There is a village in Isaan they call Swiss. Many years ago a woman of this village went to work in Pattaya for a holiday resort mostly frequented by Swiss nationals where she met an older gentleman, married him and moved to Switzerland. When she was having a more or less stable life in Switzerland, she brought more relatives over and introduced them to Swiss guys she knew. Now, one fourth of the whole female population of the village lives in Switzerland. A survey done by a sociology Professor from MU showed that almost none of the young girls want to become nurses, teachers or stewardesses. No, 80% of this village girls just want to marry a Swiss. I am deeply flattered.

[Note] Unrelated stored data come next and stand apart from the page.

Simulation summary

r2SCANh gives Y6Sc4Al2PN11 [P1] a calculated largest energy gap near the Fermi level of 1.299 eV and a calculated HOMO-LUMO gap of 1.299 eV.

HSE06 predicts that S(As)^0 in Cu2AgAsS4 [I-42m, tetragonal] (40-atom supercell) (remark: doubtful) has a calculated largest energy gap near the Fermi level of 0.555 eV.

HSE06 gives Ti substituting for Y (site 1 of 2) in La3YO6 [R-3] (1 in 4) a calculated largest energy gap near the Fermi level of 3.274 eV, a calculated HOMO-LUMO gap of 2.156 eV, a net spin magnetisation per cell of 1 Bohr magnetons and a maximum local spin moment of 0.844 Bohr magnetons.

HSE06 gives Tl(Sn) in SnGe3Te4 [R3m, rhombohedral] (substituted fraction x = 1/4) a calculated largest energy gap near the Fermi level of 0.212 eV and a calculated HOMO-LUMO gap of 0.000 eV.

r2SCAN gives Mg(Ag) in AgF [P63/mmc, hexagonal] (substituted fraction x = 1/18) a calculated largest energy gap near the Fermi level of 0.302 eV and a calculated HOMO-LUMO gap of 0.000 eV. In experiments on undoped AgF (Fm-3m), the band gap is 2.8 eV.

HSE06 predicts that Te(As) (next to 2 Ga and 2 In) in AlGaIn2As4 [P-4m2, tetragonal] (substituted fraction x = 1/16) has a calculated largest energy gap near the Fermi level of 0.863 eV and a calculated HOMO-LUMO gap of 0.000 eV.

r2SCANh gives S(Sn)^0 in SnHfS2Se2 [C2, monoclinic] (24-atom supercell) a calculated largest energy gap near the Fermi level of 0.683 eV and a calculated HOMO-LUMO gap of 0.683 eV.

HSE06 gives W(Ca) in Ga4CaO7 [C2/c, monoclinic] (substituted fraction x = 1/4) (remark: doubtful: the moment doesn't fit the electron count, so bands are partly filled on this k-mesh) a calculated largest energy gap near the Fermi level of 2.695 eV, a calculated HOMO-LUMO gap of 0.000 eV, a net spin magnetisation per cell of 3.25 Bohr magnetons and a maximum local spin moment of 1.693 Bohr magnetons.

r2SCAN predicts that YPS [Pnma, orthorhombic] has a calculated largest energy gap near the Fermi level of 0.509 eV and a calculated HOMO-LUMO gap of 0.509 eV.

PBEsol predicts that W2SeTe3 [P-3m1] has a calculated largest energy gap near the Fermi level of 0.394 eV and a calculated HOMO-LUMO gap of 0.394 eV.

HSE06 gives H(i)^0 in GeC [P63/mmc, hexagonal] (36-atom supercell) a calculated largest energy gap near the Fermi level of 0.846 eV and a calculated HOMO-LUMO gap of 0.000 eV.

PBE0 predicts that Pb(Sc) (site 2 of 2) in ScYO3 [R3, rhombohedral] (substituted fraction x = 1/8) has a calculated largest energy gap near the Fermi level of 3.208 eV, a calculated HOMO-LUMO gap of 2.019 eV, a net spin magnetisation per cell of 1 Bohr magnetons and a maximum local spin moment of 0.188 Bohr magnetons. In the lab, ScYO3 (phase not stated) shows a band gap of 5.8 eV (film, co-sputtered on Ge).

Here is a part of the report (with some little comments from Statler & Waldorf):
Instead of focusing on the marriage for economic benefit or presenting some Northeastern women as the ‘goods for export’ like what the media regularly does, Dr. R.’s research emphasizes on life experiences of those women who get married to foreigners and live in foreign countries. It sees the bond made between the women and their family in the motherland, as well as the adjustment to social and cultural foreign contexts, knowledge, understanding and practices regarding the role of male and female, marriage and sexuality under change.
Area and Study Methods
This research primarily earns information from the study of Ban X, the village of the Northeastern Thailand, where 84 out of 330 females marry foreigners. Dr. R. said that she knows this village from a newspaper’s article in Thai and English, which tells her the account of the ‘Cinderella’ village girls. She then had a five-month field research from August, 2004, to January, 2005.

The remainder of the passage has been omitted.